As in previous work (Cheng et al., 2020; Liu et al., 2021; Xu et al., 2021), our training data is a combination of (1) manually annotated training examples from SIGHAN13 (Wu et al., 2013), SIGHAN14 (Yu et al., 2014), SIGHAN15 Tseng et al. (2015), and (2) 271K training examples from Wang et al. (2018) automatically generated by ASR- and OCR-based methods. We employ the test sets of SIGHAN13, SIGHAN14, SIGHAN15 for evaluation. The statistics of the used datasets are shown in Table 2. The original SIGHAN datasets are in traditional Chinese. We follow previous work (Cheng et al., 2020; Xu et al., 2021) to convert them to simplified Chinese using OpenCC⁴⁴4https://github.com/BYVoid/OpenCC. We further use pypinyin⁵⁵5https://pypi.org/project/pypinyin to obtain the pinyin of each character, and segment it into the initial, final, and tone using a pre-defined vocabulary of initials and finals provided by Xu et al. (2021).⁶⁶6https://github.com/DaDaMrX/ReaLiSe

We use the widely adopted sentence-level precision, recall and F1 as our main evaluation metrics.
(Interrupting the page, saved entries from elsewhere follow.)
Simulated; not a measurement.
{"material": "an amorphous solid of 62.5% Si₃N₄, 37.5% AlN by moles", "nominal_atomic_percent": {"Al": 7.32, "N": 56.1, "Si": 36.59}, "how_its_cells_were_made": "The learned potential PET-MAD-S 1.6 cooled 6 melts of about 98 atoms (starting temperature 3700 to 4100 K) at 80 to 91 K/ps, with its pressure corrected to DFT's, to 45% of their starting temperature, and then to 300 K in a few ps. VASP, in r²SCAN+rVV10 without spin, then relaxed each glass's atoms and volume at 0 K. Springs kept the hot anions from pairing. So fast a quench leaves more disorder than a real glass has, and the composition may really crystallise or unmix.", "cells": 6, "density": {"method": "The volume that VASP's r²SCAN+rVV10 gave after the learned potential's quench.", "known_error": "It was 4% from the measured density (root mean square) in 45 oxide glasses and dense films.", "g_per_cm3": 3.06}, "thermal_conductivity": {"method": "Calculated by the harmonic theory of Allen and Feldman, in r²SCAN+rVV10 without spin, by our plane-wave PAW DFT code. That relaxed each cell's atoms again at its volume, to 0.003 eV/Å, and found its force constants by perturbation theory, at 500 eV and Γ. They were interpolated to 4×4×4 wavevectors, with the long-ranged forces of the Born charges. A mode's diffusivity sums its couplings to the others by the heat flux, and we gave that sum's delta function a Gaussian's standard deviation of 1.8 to 1.9 meV, which is four spacings of the lower half of the modes. The modes have Bose–Einstein statistics, and the structure is frozen at every temperature. Anharmonicity, the long free paths of sound waves, any electrons' heat and a film's interfaces are left out.", "known_error": "It usually reads low, and it failed its check on films. For about 55 bulk oxide glasses at room temperature, it gave a median 0.8 of the measured value, and 0.65 to 1.1 for eight in ten. About a quarter of those were measured as diffusivities, which we multiplied by our own heat capacities. For 19 oxide and nitride films the median was 0.8 too, but that range was 0.5 to 1.6, and it predicted the changes between one laboratory's films no better than assuming none. In–Zn and In–Ga–Zn oxides read 0.45 to 0.75, and no oxide of Hf or Zr could be checked. Other temperatures are nearly unchecked, and the cold values can be much lower still, as Si₃N₄'s was at 100 K.", "numerical_tests": "In tests on three to fourteen oxide cells each, other k-points, a higher cutoff or HSE06 moved the value at 300 K by under 2%. Twice the atoms moved Al₂O₃'s by 2%, and SiO₂'s by −1 ± 8%. VASP's force constants, with our own sum, agreed within 3% in two cells.", "cautions": ["Some of these results are doubtful; see the notes after them."], "at_300_k_w_per_m_k": 1.49, "its_standard_error_over_the_cells": 0.02, "by_cell_at_300_k_w_per_m_k": {"1": 1.52, "2": 1.47, "3": 1.57, "4": 1.47, "5": 1.49, "6": 1.46}, "thermal_diffusivity_at_300_k_mm2_per_s": 0.708, "by_temperature_w_per_m_k": {"100 K": 0.521, "150 K": 0.868, "200 K": 1.14, "250 K": 1.34, "300 K": 1.49, "400 K": 1.7, "500 K": 1.82, "600 K": 1.9}, "notes_on_the_results": {"cautions": ["In cell 5, the Bragg reflections are near or over our limit for a glass, so there may be some crystalline order.", "In cell 3, halving or doubling the Gaussian changes the value at 300 K by 11%.", "In every cell, halving or doubling the Gaussian changes the value at 100 K by 17 to 27%."]}}, "minimum_thermal_conductivity": {"method": "Cahill and Pohl's formula, for comparison, with the speeds of sound from Voigt's averages of VASP's r²SCAN+rVV10 elastic constants. For those a learned potential proposed how the ions follow a strain.", "known_error": "For about 75 oxides and nitrides, the value at 300 K was a median 1.0 times the measured one, and 0.7 to 1.6 for eight in ten. Such cells' Young's moduli average about a fifth under the measured ones, so the speeds are probably a tenth low.", "longitudinal_and_transverse_speeds_km_per_s": [10.0, 5.88], "at_300_k_w_per_m_k": 1.6, "at_high_temperature_w_per_m_k": 2.5}, "thermodynamics": {"method": "Our harmonic sums over the same r²SCAN+rVV10 modes of our DFT code, at constant volume.", "known_error": "They weren't checked against measurements. They leave out anharmonicity, expansion, the glass transition and the configurational entropy.", "heat_capacity_j_per_g_k": {"100 K": 0.156, "150 K": 0.308, "200 K": 0.453, "250 K": 0.581, "300 K": 0.69, "400 K": 0.852, "500 K": 0.959, "600 K": 1.03}, "vibrational_entropy_at_300_k_j_per_k_and_mole_of_atoms": 10.0, "zero_point_energy_mev_per_atom": 110.0}, "vibrations": {"method": "Our sums over the same harmonic r²SCAN+rVV10 modes and Allen–Feldman diffusivities of our DFT code, with the cells pooled. A participation ratio is 1 where all atoms share a mode's energy equally.", "known_error": "They weren't checked against measurements. In four cells of various glasses, VASP's wavenumbers agreed within about 5 cm⁻¹ (root mean square). So small a cell describes the lowest band poorly, and overstates a localised mode's participation ratio.", "columns": ["per cent of the modes", "their mean diffusivity in mm²/s", "per cent of the conductivity at 300 K", "their mean participation ratio at Γ", "per cent of the infrared intensity at Γ, by the Born charges of every cell"], "by_wavenumber_per_cm": {"0 to 100": [0.7, 3.525, 6.4, 0.09, 0.0], "100 to 200": [6.1, 1.226, 18.0, 0.45, 0.7], "200 to 300": [11.8, 0.859, 22.9, 0.49, 1.3], "300 to 400": [13.8, 0.778, 21.7, 0.49, 2.9], "400 to 500": [12.0, 0.649, 13.7, 0.49, 6.2], "500 to 600": [9.5, 0.546, 7.6, 0.44, 7.3], "600 to 700": [9.4, 0.396, 4.5, 0.39, 7.8], "700 to 800": [8.4, 0.203, 1.6, 0.26, 18.0], "800 to 900": [9.6, 0.205, 1.5, 0.24, 26.2], "900 to 1000": [9.2, 0.234, 1.2, 0.24, 18.0], "1000 to 1100": [6.3, 0.264, 0.7, 0.17, 8.1], "1100 to 1200": [2.8, 0.21, 0.2, 0.07, 3.0], "1200 to 1300": [0.3, 0.01, 0.0, 0.02, 0.2], "1300 to 1400": [0.1, 0.015, 0.0, 0.02, 0.1]}}, "dielectric_response": {"method": "Perturbation theory in r²SCAN+rVV10 by our DFT code, on a shifted 2×2×2 mesh, with the ions' part from the harmonic modes at Γ. One soft mode can dominate that part in a cell, so these are medians over every cell.", "known_error": "These weren't themselves checked against measurements. In 356 oxide cells both constants were a median 2% above those of a method in VASP, whose static constant erred by about 25% against measured oxides. That one was 1.6 to 1.8 times too high for five of nine films with much La or Zr, and only 0.4 to 0.6 of the four highest measured constants, those of Nb₂O₅, SrTa₂O₆, LaLuO₃ and a bismuth borate.", "electronic_dielectric_constant": 4.19, "static_dielectric_constant": 9.13, "mean_born_charges_e": {"Al": 2.78, "N": -2.5, "Si": 3.27}}, "run_times": ["r²SCAN+rVV10 relaxation, perturbation theory with a field and Allen–Feldman sums in our DFT code, 6 runs (98 to 100 atoms): 260 to 541 s each on 16 vCPUs (AMD EPYC, Intel Xeon)."]}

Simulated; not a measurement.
{"formula": "MnFeO(BO3)", "space_group": "Pnma", "property": "surface energy and band edges", "of": {"face": "(2 1 0)", "termination": "3 O, with O at 0.15 Å beneath it as cut"}, "method": {"name": "r²SCAN+U (U = 1.7 eV on Mn and 2.5 eV on Fe) on a slab, with HSE06 for the band edges that are marked so", "program": "dft", "known_error": "Magnets with a gap are untested, and on ten faces of other crystals ionisation energies were on average 0.8 eV too low in r²SCAN and 0.4 eV off in HSE06, and up to 1.7 and 1.1 too low. No slab in those tests had a U."}, "notes": ["The slab was started in the crystal's magnetic order, and no other was tried at the face.", "The moments are sizes, for each element's outermost atoms, however deep those lie. Each is within a sphere whose radius is about 0.4 of its atom's shortest bond, so a change in that bond at the face changes the value by that alone.", "The cut breaks 7.4 Fe–O (2.02 to 2.14 Å) and 7.4 Mn–O (2.08 to 2.26 Å) bonds per nm², for the two new faces together.", "With a U, the d or f electrons at a face may have several states, and no other was sought.", "The slab is bare and stoichiometric. A learned potential (PET-OMat) chose its cut and starting positions, from which r²SCAN+U relaxed it, with its middle held. A reconstruction may have been missed.", "The remaining notes are on the crystal's structure and ground state.", "In our tests on oxides, the gap in r²SCAN with a U missed measured ones by 0.5 eV on average, and was about as often too wide as too narrow.", "r²SCAN+U can choose the wrong magnetic order, or give one to a crystal that really has none."], "structure": {"cell": {"a": 9.55, "b": 3.158, "c": 9.454}, "sites": [["Mn", "4c", 0.0977, 0.25, 0.1823], ["Fe", "4c", 0.116, 0.25, 0.564], ["B", "4c", 0.1733, 0.25, 0.8678], ["O", "4c", 0.0047, 0.25, 0.3842], ["O", "4c", 0.0325, 0.25, 0.8729], ["O", "4c", 0.2432, 0.25, 0.7387], ["O", "4c", 0.2495, 0.25, 0.994]], "relaxed_in": "r²SCAN+U (U = 1.7 eV on Mn and 2.5 eV on Fe)", "starting_structure": "a calculated one from the Materials Project", "slab": {"atoms": 168, "thickness_A": 15.8, "surface_cell": {"a": 9.45, "b": 11.45, "gamma": 90.0}}}, "values": {"surface_energy_J_per_m2": 0.72, "ionisation_energy_eV": 5.05, "electron_affinity_eV": 4.27, "ionisation_energy_hse06_eV": 5.59, "electron_affinity_hse06_eV": 4.07, "gap_at_face_eV": 0.77, "tensile_surface_stress_averaged_over_directions_N_per_m": 1.6, "outer_atoms_move_out_from_slab_middle_A": {"O": {"least": -0.29, "greatest": -0.08}}, "moment_within_spheres_of_topmost_atoms_μB": {"O": 0.15, "Mn": 4.08, "Fe": 3.86}, "their_moment_within_spheres_in_the_crystal_μB": {"O": 0.14, "Mn": 4.13, "Fe": 3.97}}, "ground_state": {"method": "r²SCAN+U", "program": "dft", "energy_above_hull_meV_per_atom": 10, "magnetic_order": "ferrimagnetic"}, "run_times": {"this_property": ["The learned potential PET-OMat, first guess at the structure, which DFT may not use (28 atoms): 9 s on 4 vCPUs (Intel Xeon).", "The learned potential PET-OMat, screening and relaxations of candidate slabs, 6 runs: from 12 s (at most 96 atoms) to 28 min (at most 200 atoms, 9 faces) on 16 vCPUs (AMD EPYC), summing to 44 min.", "r²SCAN+U relaxation in a fixed cell, 10 runs (spin-polarised, cell with vacuum): from 3.7 min (112 atoms, 6 k-points, 5 steps) to 17 min (112 atoms, 9 k-points, 7 steps) on 16 vCPUs (Intel Xeon), summing to 95 min.", "r²SCAN+U single point, 18 runs (spin-polarised): from 23 s (28 atoms, 117 k-points) to 7.7 min (168 atoms, 9 k-points, cell with vacuum) on 16 vCPUs (Intel Xeon), summing to 63 min.", "r²SCAN+U single point with band energies, 6 runs (spin-polarised): from 13 s (28 atoms, 81 k-points, bands at 1 k-point) to 19 min (168 atoms, 9 k-points, bands at 12 k-points, cell with vacuum) on 16 vCPUs (Intel Xeon), summing to 67 min.", "r²SCAN+U single point with band energies (28 atoms, 32 k-points, bands at 1 k-point, spin-polarised): 32 s on 4 vCPUs (Intel Xeon).", "HSE06 single point with band energies (28 atoms, 32 k-points, bands at 1 k-point, spin-polarised): 71 s on 16 vCPUs (AMD EPYC).", "HSE06 single point, 5 runs (112 atoms, 4 k-points, spin-polarised, cell with vacuum): 9.7 to 24 min each on 16 vCPUs (Intel Xeon), summing to 91 min.", "Together these used 96 vCPU-hours.", "These runs were for 5 cuts of its faces together."]}}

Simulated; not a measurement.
{"formula": "ScMg2Au2Zn2", "space_group": "R-3m", "property": "optical response and colour of a metal", "method": {"name": "r²SCAN", "program": "dft", "known_error": "In our tests on 21 metals, its reflectance near 633 nm missed the measured one by 4 percentage points in the median, but by 19 to 28 in copper, TiN and AuAl₂, and in an earlier test by 38 in VN."}, "notes": ["The spectrum is that of independent particles, without local fields or spin–orbit coupling. The free electrons' damping isn't calculated, but taken as 0.1 eV. The transitions between bands are smeared by 0.1 eV, and their lifetimes, which would smooth peaks and dips, are left out.", "A reflectance is a flat surface's at normal incidence, and the colour is that of its mirror reflection in daylight. They and ε are means over polarisations. The film is free-standing and has that mean ε, and the sunlight is AM1.5G. The sphere is far smaller than the wavelength, and a value for a range is a mean over photon energy. The dip is the lowest clear local minimum from 390 to 750 nm, and its place is only rough.", "r²SCAN puts the filled d bands of Au too high, so any transitions from them begin too low, in a true metal by some tenths of an eV.", "The lowest plasmon is taken as the first energy at which ε₁ rises through zero with an ε₂ under 2, or under 5 if that zero is sharp. The strongest peak of energy loss can lie far higher. Over 8 eV ε₁ often grazes zero, so the plasmon can be many eV wide, and another zero could have counted. Its energy hasn't been tested against measurement."], "values": {"unscreened_plasma_energy_of_free_electrons_eV": 4.71, "least_unscreened_plasma_energy_over_polarisations_eV": 2.91, "polarisation_of_plasmon_and_onset": "across c", "lowest_plasmon_eV": 11.61, "interband_onset_eV": null, "reflectance_percent": {"450 nm": 47, "550 nm": 50, "633 nm": 58, "650 nm": 61}, "permittivity_at_633_nm": {"ε1": -7.0, "ε2": 13}, "dip_in_reflectance": {"wavelength_nm": 430, "reflectance_percent": 43}, "interband_ε2": {"0.5 eV": 65, "0.75 eV": 38, "1 eV": 25, "1.25 eV": 32, "1.5 eV": 24, "2 eV": 13, "3 eV": 10, "5 eV": 7.3}, "plasmonic_quality_−ε1/ε2_at_633_nm": 0.53, "colour_CIELAB": {"L*": 76, "a*": 4, "b*": 4, "C*": 6}, "sunlight_absorbed_by_an_opaque_piece_percent": 37, "daylight_through_a_10_nm_film_percent": 35, "width_of_hyperbolic_range_eV": 0.0, "absorption_of_a_small_sphere_in_water_um2_per_um3": {"400 to 700 nm": 22, "700 to 1350 nm": 4.8}, "mean_interband_ε2_from_800_to_2500_nm": 34}, "structure": {"cell": {"a": 4.491, "c": 21.793}, "sites": [["Sc", "3a", 0, 0, 0], ["Mg", "6c", 0, 0, 0.1327], ["Au", "6c", 0, 0, 0.26], ["Zn", "6c", 0, 0, 0.3966]], "relaxed_in": "r²SCAN", "starting_structure": "a calculated one from the Alexandria database"}, "ground_state": {"method": "r²SCAN", "program": "dft", "energy_above_hull_meV_per_atom": 34, "magnetic_order": "none"}, "notes_on_the_results": {"notes": ["The free electrons' plasma energy is 4.71 eV (5.4 across c and 2.9 along c). The plasmon is given for light polarised across c, where the crystal conducts best. That polarisation's ε₁ first rises through zero at 2.31 eV, but with an ε₂ of 8.4 that is too damped to count as a plasmon. The lowest zero that is sharp, or has little loss, is the plasmon at 11.61 eV.", "Up to 8 eV, the mean ε₂ of the transitions between bands has a local peak of 14 at 3.5 eV. For light polarised across c, the ε₂ of the transitions between bands is already over 1 at 0.3 eV, the lowest energy that is looked at, so no onset is given. A clear window, in which it stays under 1 just above the plasmon, is looked for only where the plasmon lies under 5 eV.", "At 633 nm, by axis, ε is −4.5 + 8.0i across c and −12 + 24i along c. Depending on the polarisation, it reflects 54% across c and 67% along c, a contrast of 14 points by the unrounded values.", "The absorption of a small sphere of it in water has no strong, clear peak between 0.5 and 5 eV, but rises to 71 μm² per μm³ by 5 eV. The sphere's plasmon needs ε₁ near −3.5 and a small ε₂.", "From 2.31 eV to 3.51 eV, ε₁ is negative for one polarisation and positive for another, and that is the widest of several such stretches. But to count as hyperbolic it has to be larger in size than ε₂ in both, and no such range is 0.05 eV wide. Within that stretch it comes nearest at 2.96 eV, where ε is 3.9 + 10i across c and −5.2 + 8.9i along c."]}, "run_times": {"this_property": ["r²SCAN single point with independent-particle optics (7 atoms, 500 k-points, 91 bands, k·p interpolation between the k-points): 56 s on 4 vCPUs (AMD EPYC)."]}}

Sentence-level metrics are stricter than character-level metrics since a sentence is considered to be correct if and only if all errors in the sentence are successfully detected and corrected. Metrics are reported on the detection and correction sub-tasks. Besides sentence-level evaluation, we also consider character-level evaluation and the official SIGHAN evaluation. We leave their results to Appendix A

Baseline Methods

We compare SCOPE against the following baseline methods. All these methods have employed character phonetic information in some manner, and represent current state-of-the-art on the SIGHAN benchmarks.

•

FASpell (Hong et al., 2019) employs BERT to generate candidates for corrections and filters visually/phonologically irrelevant candidates by a confidence-similarity decoder.
•

SpellGCN (Cheng et al., 2020) learns pronunciation/shape similarities between characters via GCNs, and combines the graph representations with BERT output for final prediction.
•

MLM-phonetics (Zhang et al., 2021) jointly fine-tunes a detection module and a correction module on the basis of a pre-trained language model with phonetic features.
•

REALISE (Xu et al., 2021) models semantic, phonetic and visual information of input characters, and selectively mixes information in these modalities to predict final corrections.
•

PLOME (Liu et al., 2021) extracts phonetic and visual features of characters using GRU. It also predicts the pronunciation of target characters, but in a coarse-grained, non-adaptive manner.

Implementation Details

In SCOPE, the encoder is initialized from ChineseBERT-base⁷⁷7https://github.com/ShannonAI/ChineseBert, while the decoders are randomly initialized. We then conduct further pre-training on wiki2019zh for 1 epoch with a batch size of $512$ and a learning rate of $10^{-4}$ . The other hyperparameters are set to their default values as in ChineseBERT (Sun et al., 2021). During this pre-training stage, we do not use the adaptive task weighting scheme, and simply set the auxiliary CPP task weight to 1 for all characters for computational efficiency. After that, we fine-tune on the combined training set. We set the maximum sequence length to $192$ and the learning rate to $5\!\times\!10^{-5}$ . The optimal models on SIGHAN13/SIGHAN14/SIGHAN15 are obtained by training with batch sizes of $96/96/$ $64$ for $20/30/30$ epochs, respectively. Other hyperparameters are again set to their default values as in ChineseBERT. All experiments are conducted on 2 GeForce RTX 3090 with 24G memory.

4.2 Main Results

Table 3 presents the sentence-level performance of SCOPE and its baseline methods on the test sets of SIGHAN13, SIGHAN14, and SIGHAN15. We can see that SCOPE consistently outperforms all the baselines on all the datasets in almost all metrics, verifying its effectiveness and superiority for CSC. The improvements, in most cases, are rather substantial, e.g., +2.5/+2.9 detection/correction F1 on SIGHAN15 and +1.8/+1.4 detection/correction F1 on SIGHAN14. Note that on SIGHAN13, although the improvements over the best performing baseline REALISE are somehow limited, SCOPE still outperforms the second best performing baseline MLM-phonetics by large margins (+5.3/+6.1 detection/correction F1). We attribute this phenomenon to the fact that the annotation quality is relatively poor on SIGHAN13, with a lot of mixed usage of “的”, “地”, “得” not annotated (Cheng et al., 2020). We hence follow REALISE (Xu et al., 2021) and remove all detected and corrected “的”, “地”, “得” from the model output before evaluation. This post-processing trick is extremely useful on SIGHAN13, and it might even conceal improvements from other strategies on this dataset.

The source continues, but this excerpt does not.